Affinity for floats
Argus Managing Editor
We had to do it. We had to go back to Reedsburg and clean out the garage. It’s certainly not the drive that made the proposition so painful. It’s the fact that the garage was the black hole – a vacuum – that sucked all the random stuff we acquired over a decade into its void.
The trip was all about decisions. Do I keep my downhill skis? How about this decorative basket Grandma June gave me? Do we need this many screwdrivers? How many rakes should we keep considering we live on a treeless lot now?
Our old house had two big maples in the front, one purple maple on the side, one enormous maple on the neighbor’s side and three pine trees in the back. Fall was all about raking, and we were sure to have enough rakes to go around.
Some friends knew we were in town and stopped by to visit. They left feeling like it was Christmas because we gave them an unused tarp. It’s amazing how happy they were. “Really! You don’t want any money for this?”
No, we don’t want any money for a tarp that sat atop a garage shelf for seven years collecting dust and dead bugs.

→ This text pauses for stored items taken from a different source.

Pd (annealed) by measurement -> Young's modulus 112 GPa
Bi₄B₂O₉
Bandgap: 3.02 eV

boron subphosphide
Bandgap: 3.3 eV

dicobalt boride (Co₂B)
Bandgap: 0 eV

trinickel boride (Ni₃B)
Bandgap: 0 eV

Reported measurements

Experiments find that Fe(OH)3 (bernalite, for Fe, 81 K) has a hyperfine field of 55.7 T. Experiments find that Fe22Pd78 (disordered alloy, for Fe, 298 K) has a hyperfine field of 26.7 T.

CeCoSi has a gap of 0 eV. It is a metal.

For CdSiAs₂, the gap is 1.55 eV.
Reported measurements

composition, source, refractive index
In0.65Ga0.35As0.79P0.21, measured, 3.54
"Cs2Zn(SO4)2(H2O)6 (at 656 nm, least principal value)", measured, 1.4998
"CaZn2(PO4)2(H2O)2 (Pmma, at 589 nm, scholzite, least principal value)", measured, 1.581
"Ba(OH)2(H2O)8 (C2/c, at 589 nm, monoclinic, middle principal value)", measured, 1.5017
"Al4Fe3(OH)6(PO4)4(H2O)2 (at 589 nm, greatest principal value)", measured, 1.66
CdTe, measured, 2.6
"Pb2Al4(CO3)4(OH)8(H2O)3 (at 589 nm, dundasite, approximate value, least principal value)", measured, 1.6
"Fe2SiO4 (at 589 nm, fayalite, single value)", measured, 1.86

compound, source, refractive index
"Tl3AsSe3 (at 2000 nm, wavelength approximate, along c)", measured, 3.227
"Li3Rb(OH)4 (at 589 nm, orthorhombic crystals, greatest principal value)", measured, 1.547
"Na6Mg(SO4)4 (at 589 nm, vanthoffite, single listed value)", measured, 1.488
"Pb2SO5 (C2/m, at 589 nm, lanarkite, middle principal value)", measured, 2.007
Bi4Ge3O12 (scintillator), measured, 2.15
"LiNbO3 (at 589 nm, rhombohedral, along c)", measured, 2.2116
"K2H2P2O6(H2O)2 (at 589 nm, monoclinic, least principal value)", measured, 1.4893
ZnSe (film), measured, 2.4
"BaB2O4 (β, in the basal plane)", measured, 1.6749
Al2O3 (sapphire), measured, 1.76
"CuGaSe2 (at 800 nm, in the basal plane)", measured, 2.9365
"CaB3O3(OH)5(H2O)4 (P21/m, at 589 nm, inyoite, least principal value)", measured, 1.493
Tl3AsS4 (at 633 nm), measured, 2.825
BaF2 (at 4000 nm), measured, 1.458
"(CaO)3Al2O3CaSO4(H2O)12 (at 589 nm, pseudo-hexagonal, in the basal plane)", measured, 1.504
"Al2O3 (at 404.66 nm, along c, 297 K)", measured, 1.7772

It takes 1.62 eV to lift an electron across the band gap of Cu3GdS3.

For GeS0.79Se0.21, $E_g$ = 1.49 eV.

Ag2BaSiS4 has a band gap of approximately 2.2 eV.

Lithium orthothiostannate's band gap is around 3.54 eV.

In4S5 is a semiconductor with a band gap of about 0.9 eV.

Silver sulfite (Ag2SO3) has a band gap of 3.31 eV.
## Al0.5Ga1.5O3 (C2/m, monoclinic beta, XPS energy loss onset)
Experimental results
band gap: 5.15 eV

Laboratory data

Experiment gives ScF3 (Pm-3m, cubic, A-site-vacant perovskite) a unit cell of a = 4.01 Å. Experiment gives Cl2 (orthorhombic) a unit cell of a = 6.24 Å, b = 4.48 Å, c = 8.26 Å. Experiments find that Ti0.97Mo0.03 (P6/mmm, ω, after quenching and high-pressure soaking; composition approximate) has a unit cell of a = 4.612 Å, c = 2.821 Å. Experiment gives ErCrO3 (orthorhombic) a unit cell of c = 7.519 Å.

Researchers measured Zn0.7Mn0.3Te (F-43m, zincblende) and found that its bulk modulus is 43.6 GPa.

When Mg0.6Fe0.4O (powder, magnesiowüstite, isothermal) is measured, the bulk modulus is 157 GPa.

When BeO is measured, the bulk modulus is 250 GPa.

When FeBr2 is measured, the bulk modulus is 21.7 GPa.

Researchers measured Yb2O3 (Ia-3, polycrystal, Mn2O3 type, isothermal, 298 K) and found that its bulk modulus is 143.5 GPa.

When KCl (Fm-3m, rocksalt, low-temperature limit) is measured, the bulk modulus is 19.7 GPa.

When RbF (Fm-3m, rock salt, adiabatic, 300 K) is measured, the bulk modulus is 28.02 GPa.

When SrSe (Fm-3m, NaCl type, mean cation polyhedral modulus, equals crystal's by symmetry) is measured, the bulk modulus is 43 GPa.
Laboratory data

formula & method & Knoop hardness [kgf/mm²] \\
\hline
Al2O3 (R-3c, sapphire) & experiment & 1370 \\
TiC (Fm-3m, NaCl type, load 0.1 kgf) & experiment & 2470 \\
Te & experiment & 18 \\
LiF (Fm-3m, (001) face, rocksalt, along [110]) & experiment & 93 \\
V (Im-3m, (001) face, bcc, along [100]) & experiment & 103 \\
Ta2N & experiment & 1200 \\
CdTe & experiment & 44 \\
MgF2 (polycrystal, hot-pressed) & experiment & 576 \\
WC (ceramic) & experiment & 2100 \\
SiC (ceramic, 2 kg load, sintered, density 3.13 g/cm3) & experiment & 1924 \\
SiC (hexagonal α, 100 g load, along c) & experiment & 2130 \\
MoS2 (P63/mmc, (001) face, molybdenite) & experiment & 60 \\
TaB2 (P6/mmm, AlB2 type, 30 g load) & experiment & 2537 \\
WSi2 (ceramic, 100 g load, 298 K) & experiment & 1100 \\
Be2C & experiment & 3000 \\
Si3N4 (ceramic, pressureless sintered) & experiment & 1300 \\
Experimental results

formula, source, superconducting temperature [K]
Sn0.5Eu0.5Mo6S8 (Chevrel phase), measured, 13
TlSrLaCuO5, measured, 40
"Bi2Sr2Ca2Cu3O10 (film, approximate, as-grown RF-sputtered film)", measured, 102
"La (α, hexagonal)", measured, 4.8
"Rh0.4Ta0.6 (P42/mnm, D8b)", measured, 2.4
"Nb3Sn (approximate, onset)", measured, 18
"HfNbTaTiZr (Im-3m, bcc)", measured, 6
Bi2Sr2Ca2Cu3O10 (oxygen content 10+delta), measured, 105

It takes 3.5 eV to lift an electron across the band gap of scandium(III) bromide. ScNb(PbO₃)₂ is characterized by a band gap of 3.2 eV. SrScCuS₃ has a band gap of 2.24 eV. What is the band gap of ScPd₂Sn? It has none, as it is a metal. What is the band gap of scandium monosilicide? It has none, as it is a metal. For Ba₂ScSbO₆, the band gap is around 4.2 eV. Sc₃Rh has no band gap: it is a metal. Scandium digermanide (ScGe₂) has no band gap: it is a metal. Scandia is an insulator whose band gap is 6.0 eV. NiSc₂ is a metal, with no band gap.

Laboratory data

[measured] V3.05Si (calorimetric): Debye temperature = 340 K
The accepted value for the bandgap of K₇TaAs₄ is 1.8 eV.

Ga0.878In0.122As0.113Sb0.887 is a semiconductor whose bandgap is 0.58 eV.

The accepted value for the bandgap of InAs is about 0.36 eV.

Take the bandgap of SiAs to be 1.45 eV.

Nb₂AsC is a metallic conductor, and has no bandgap.

Another example is GaP0.2As0.8, with a bandgap of approximately 1.65 eV.

Take the bandgap of Th₃As₄ to be 0.43 eV.

With a bandgap of 1.7 eV, ZnSiAs₂ is a semiconductor.

As0.41P0.59 exhibits a bandgap of around 0.19 eV.

The valence and conduction bands of Ar are separated by around 14.2 eV.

Table 8. Band gap of some solids
Material	E_g (eV)
B4Ru4Y	0
LiAg3(RuO3)2	0.1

formula, source, unit cell
BaHPO4 (orthorhombic), experimental, "a = 4.61 Å, b = 14.08 Å, c = 17.1 Å"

{"formula": "GaSb (polycrystal, 300 K)", "source": "experimental", "zone-centre TO phonon [meV]": 28.15}
{"formula": "Ga0.27In0.73P0.40As0.60 (F-43m, zincblende, TO2, lower of two TO modes)", "source": "experimental", "zone-centre TO phonon [meV]": 28}
{"formula": "CdS (mode labelled Gamma15)", "source": "experimental", "zone-centre TO phonon [meV]": 30}
{"formula": "Ga0.79Al0.21As (GaAs-like mode, 300 K)", "source": "experimental", "zone-centre TO phonon [meV]": 32.37}
{"formula": "Ge (Fd-3m, diamond, zone-centre optic phonon, LO and TO degenerate)", "source": "experimental", "zone-centre TO phonon [meV]": 37.7}
{"formula": "CdS (wurtzite, 4 K)", "source": "experimental", "zone-centre TO phonon [meV]": 30}
{"formula": "RbI", "source": "experimental", "zone-centre TO phonon [meV]": 9.6}
{"formula": "AlAs", "source": "experimental", "zone-centre TO phonon [meV]": 44.86}
{"formula": "RbBr", "source": "experimental", "zone-centre TO phonon [meV]": 10.9}
{"formula": "ZnS (F-43m, zincblende, 4 K)", "source": "experimental", "zone-centre TO phonon [meV]": 34.2}
{"formula": "InAs0.2Sb0.8 (polycrystal, TO1 of two modes, 300 K)", "source": "experimental", "zone-centre TO phonon [meV]": 25.8}
{"formula": "GaSb (F-43m, zincblende)", "source": "experimental", "zone-centre TO phonon [meV]": 28.3}
{"formula": "InP", "source": "experimental", "zone-centre TO phonon [meV]": 37.1}
{"formula": "InSb", "source": "experimental", "zone-centre TO phonon [meV]": 22}
{"formula": "AlAs", "source": "experimental", "zone-centre TO phonon [meV]": 44.2}
{"formula": "Sn (α)", "source": "experimental", "zone-centre TO phonon [meV]": 24.8}
{"formula": "InSb (F-43m, zincblende)", "source": "experimental", "zone-centre TO phonon [meV]": 22.6}
{"formula": "AlP", "source": "experimental", "zone-centre TO phonon [meV]": 54.3}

Our friends asked us what it’s like in Caledonia. Well, we’re only two and half hours away and still in the Midwest: It’s pretty much the same. However, I was sure to mention the fact that there’s an unusual appreciation for the root beer float here and odd garbage requirements.
Not only do you pay a monthly fee, but you also have to buy these expensive bags. A lot of Wisconsin cities just add a yearly charge to the tax bill, and it’s cheaper than you think.
We also spoke about how awesome the Caledonia Public Pool is. Actually, it’s the lifeguards that make the pool so great. I lifeguarded and taught swimming lessons for seven years prior to beginning my journalism career. I can tell you the crew that supervised the pool this year was professional, attentive, friendly and great ambassadors for the community.
They were especially attentive near the diving board when younger swimmers were present. They greeted both everyday swimmers and the casual swimmer with the same enthusiasm and they were quick to correct poor behavior when necessary. I just can’t speak enough about what a great job they did keeping the pool safe and fun.
As Chris Swain said in a recent Argus article, “Why live in a community that can’t support a pool?”